Once this has been accepted, it can be defined that photographs lie in three distinct ways, each stemming from the same cycle of repetition:
Production - The taking of the original photograph
Distribution - The original photograph is offered to the public in some form
Reception - The original photograph is seen by a third party
Consumption - The original photograph embeds itself into the third party
Interpretation - The original photograph becomes distorted when reflected on by the third party
Projection - The (potentially incorrect) themes are pushed into the third party’s work
Reproduction - New work is created retaining elements of the original photograph
Repetition - The cycle begins again
The first lie is a personal one. It is embodied in how we perceive memories due to the retelling as seen within the image itself. Skewing what we remember as having occurred when we were there as the image was taken (this can also skew the memories of those who were not there, or were the subject). As an excess, think of a photograph from your youth, perhaps one when on vacation, a photo that you have seen time and time again is best. As the photograph is of you, it’s clear that you were looking at the camera when it was taken - or at the very least, not at yourself. Yet try to remember anything about that moment other than what you can see in the frame. We can make easy assumptions like, “dad always had the camera, dad isn’t in this photo, therefore, he probably took it”. But to recall anything else will lead us down a path with no acceptable answer at the end.
The second lie is an artistic one. Photographs are often spoken of in terms of inclusion. Terms and phrases like “The Subject”, and “The Composition” (as a noun, a thing) are used to describe the acts the photographer took to bring things in to the frame and arrange them in a pleasing manner. However, the reality is that photography is an act of exclusion. By excluding more of the foreground the image becomes more visually dynamic through the rule of thirds. We, as photographers, are constantly shifting, nudging, and re-framing to bring our vision into the scene. All these exclusions, of which there are many for every image, lie to the viewer through not malicious intent, but rather one of storytelling.
The third lie, is that of a shifting baseline. I have written of the shifting baseline often, including it within other essays, but as a tool it outlines and reiterates the messages found here. With each passing cycle of repetition, the work shifts further from the source and acknowledges less of what it was each time. Yet, as is often seen even within my own work, there are certain elements that remain despite their inability to correctly tell the story that should be told - the story of the truth.

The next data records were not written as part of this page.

rock-salt LaN; DFT (PBE); mass per unit volume 6.796 g cm⁻³; average nearest-neighbor distance ⟨dNN⟩ 2.653 Å; a-axis lattice constant 5.307 Å; average La-site bond length (6 nearest neighbors) 2.653 Å [experiment: density = 6.73 g/cm³ (cubic, 298 K), a = 5.286 Å (rock salt)]
γ-AlTi; DFT (r2SCAN); mass per unit volume 3.870 g cm⁻³; average nearest-neighbor distance ⟨dNN⟩ 2.810 Å; a-axis lattice constant 2.810 Å; lattice parameter c 4.066 Å; min. NN distance for Al 2.810 Å [experiment: AlTi (L1_0, P4/mmm): density = 3.89 g/cm³; AlTi (tetragonal P4/mmm): a = 2.826, c = 4.074 Å (phase in multiphase Dy-doped Ti-Al alloy, XRD Rietveld refinement)]
Hf₂RbPCl₆ [P4/mmm]; DFT (PBEsol); mass per unit volume 4.722 g cm⁻³; average nearest-neighbor distance ⟨dNN⟩ 2.651 Å; a-axis lattice constant 4.917 Å; lattice parameter c 9.981 Å; average Hf-site bond length (6 nearest neighbors) 2.483 Å
ZrHfSr₂O₆ [Pmm2]; DFT (PBEsol); mass per unit volume 6.406 g cm⁻³; average nearest-neighbor distance ⟨dNN⟩ 2.162 Å; a-axis lattice constant 4.106 Å; b-axis length 8.217 Å; lattice parameter c 4.156 Å; average Zr-site bond length (6 nearest neighbors) 2.070 Å
MoC [P4/nmm], at 10 GPa; DFT (PBE); mass per unit volume 8.843 g cm⁻³; average nearest-neighbor distance ⟨dNN⟩ 2.155 Å; min. NN distance for Mo 2.155 Å [experiment: MoC (phase not stated) at ambient pressure: density = 8.5 g/cm³ (pycnometry)]
InAlCdTe₄ [I-4]; DFT (PBEsol); mass per unit volume 5.521 g cm⁻³; average nearest-neighbor distance ⟨dNN⟩ 2.690 Å; a-axis lattice constant 6.130 Å; lattice parameter c 12.24 Å; average In-site bond length (4 nearest neighbors) 2.816 Å
Y2TaNO8 [Cm]; DFT (PBE); mass per unit volume 5.424 g cm⁻³; average nearest-neighbor distance ⟨dNN⟩ 1.830 Å; a-axis lattice constant 14.98 Å; b-axis length 3.560 Å; lattice parameter c 5.752 Å; angle between the a and c axes of the conventional cell 91.43 °
W2Se3Te [P-3m1], P-3m1 order with 5% unlike pairs; PBE+D3(BJ); mass per unit volume 9.696 g cm⁻³; average nearest-neighbor distance ⟨dNN⟩ 2.569 Å; a-axis lattice constant 3.332 Å; lattice parameter c 26.08 Å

Calculated properties

transition-state theory on r²SCAN+rVV10 predicts that HfI4 adsorbed on a full inhibitor layer of butylphosphonic acid (bound by BuPO3H2 + OH* → PC4H10O3* + H2O; 3.4 per nm²) on amorphous SiO₂ film surface with an areal OH density of 4.1/nm² (10 Pa gas pressure, 1.45 nm² cell) (remark: not checked against measurements; one patch of a glass that a learned potential made; the slab has a lower form; with estimated vibrations) has a log10(θ) at adsorption-desorption equilibrium for the intact molecule, 250 °C, reactions ignored of 0.0.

DFT results

Calculations on the (01-15) surface of Sc3S2 in R-3m (ending in Sc over S, Sc and S) with DFT (r2SCAN) yield an outer atoms move out from slab middle (Sc) of -0.26 Å.
With DFT (r2SCAN), we obtain for a random solid solution of Sc(Ru0.25Mn0.75)2 in P63/mmc, hexagonal a mean nearest neighbour distances (Ru–Ru) of 2.66 Å, a mean nearest neighbour distances (Ru–Mn) of 2.59 Å and a mean nearest neighbour distances (Mn–Mn) of 2.61 Å.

Calculated properties

crystal, system, theory, remark, result
Ru(acac)3* → Ru(acac)2* + acac* on H-precovered Ru(0001) (5.0 H/nm²), "1.59 nm² cell, acac: acetylacetonate", harmonic transition-state theory on rev-vdW-DF2, "this method missed its lab check on clean surfaces' barriers; the search may have missed a lower arrangement of the layer; DFT didn't follow the whole path; may be too fast, as any rise to the separated fragments isn't counted", "200 °C forward rate constant, log10(k/s⁻¹) 9.8; 300 °C forward rate constant, log10(k/s⁻¹) 10.3; 400 °C forward rate constant, log10(k/s⁻¹) 10.6"
CH3NH2* → CH3* + NH2* on Mo(110), -, harmonic transition-state theory on r2SCAN+rVV10//rev-vdW-DF2, "the same calculation in rev-vdW-DF2 missed its lab check on barriers; a lower path, on which other bonds change too, may exist; probably too high; only an estimate, as no saddle converged", "200 °C forward rate constant, log10(k/s⁻¹) -1.5; 300 °C forward rate constant, log10(k/s⁻¹) 0.9; 400 °C forward rate constant, log10(k/s⁻¹) 2.6; log10 of the backward rate constant in site⁻¹ s⁻¹ at 300 °C and unit coverages -11.6; log10 of the reactive uptake coefficient per gas-surface collision at T = 300 °C -3.8"
the reaction Al(CH3)3F* → Al(CH3)3* + F* on Rh(111), -, harmonic transition-state theory on optB88-vdW//rev-vdW-DF2, "the same calculation in rev-vdW-DF2 missed its lab check on barriers; a bond is so stretched that an adsorbate may be little more than its pieces; a pose with a barely broken bond is lower; only an estimate, as no saddle converged", "200 °C forward rate constant, log10(k/s⁻¹) 7.3; 300 °C forward rate constant, log10(k/s⁻¹) 8.1; 400 °C forward rate constant, log10(k/s⁻¹) 8.6"
CO* → C* + O* on C-precovered Ir(111) (3.9 C atoms/nm²), cell cross-section 1.03 nm^2, harmonic transition-state theory on optB88-vdW//rev-vdW-DF2, "the same calculation in rev-vdW-DF2 missed its lab check on clean surfaces' barriers; the barrier may be too high, as the path starts above the reactants' lowest state; the search may have missed a lower arrangement of the layer", "200 °C forward rate constant, log10(k/s⁻¹) -29.2; 300 °C forward rate constant, log10(k/s⁻¹) -22.0; 400 °C forward rate constant, log10(k/s⁻¹) -16.9; log10 of the backward rate constant in site⁻¹ s⁻¹ at 300 °C and unit coverages -0.1; log10(s_r) at 300 °C, with s_r the reactive sticking coefficient without blocking by the layer -21.1"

Simulation summary

1. hexagonal Cu2La [#191]: GGA-PBEsol length of lattice vector a 4.270 angstrom, length of lattice vector c 3.772 angstrom, crystallographic density D_x 7.418 g/cm3, mean NN distance 2.678 angstrom; vs measured: a = 4.346, c = 3.807 Å (AlB2 type, X-ray powder diffraction)
2. skippenite (Bi2Se2Te) [R-3m], +0.8% uniaxial strain along [11-20]: PBE+D3(BJ) crystallographic density D_x 7.818 g/cm3, mean NN distance 2.945 angstrom, minimum first-shell coordination distance d_min of Bi 2.876 angstrom, longest center-to-vertex distance in the Bi coordination polyhedron 3.224 angstrom; vs measured: unstrained Bi2Se2Te (tetradymite structure, R-3m): density = 7.94 g/cm³ (from X-ray cell)
3. CdHgS2 [Cm]: Stillinger-Weber (force field) volume 25.0 Å³/atom
4. trigonal Na3Cl2I [#164], biaxially strained by +1.6% in the (0001) plane: PET-MAD-S 1.6 (machine-learned potential) (remark: without LO-TO splitting) maximum zone-center phonon frequency (no LO-TO splitting) 208 cm^-1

Calculated properties

ScPdAg (Cmcm) | DFT-r2SCAN | unscreened Drude ħω_p 4.26 eV | minimum principal-axis bare plasma energy ħω_p,min 2.54 eV | lowest plasmon frequency 10.49 eV | plasmonic FOM (−Re ε/Im ε) at 633 nm 0.26 | solar absorptance at zero transmittance 45 % | visible light transmittance of a 10 nm film 37 %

DFT results

Compound; Space group; Theory; Remark; Mixing energy relative to AlN and InN in the F-43m structure [meV per atom]
Al1 In3 N4; P-43m; HSE06; doubtful: it includes the strain energy of another functional's geometry; 39.52
Al1 In1 N2; P-4m2; LDA; -; 52.64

Simulation summary

compound	space group	theory	incompressibility [GPa]
Lu3AgN	Pm-3m, No. 221	r2SCAN	102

It isn’t enough to understand, or even accept that the above is factual, it must be worked on as a task much like any other. To see that there are lies surrounding us that are presented as truths is a burden that is passed along through each repetition. To stop this however, is impossible as we cannot remove the lie from the image. The task then becomes a goal of awareness and understanding. To accept and see that not always is there a hidden meaning of mystery and decoding life’s secrets, but that the hidden meaning is seeking out the factual in all photographs.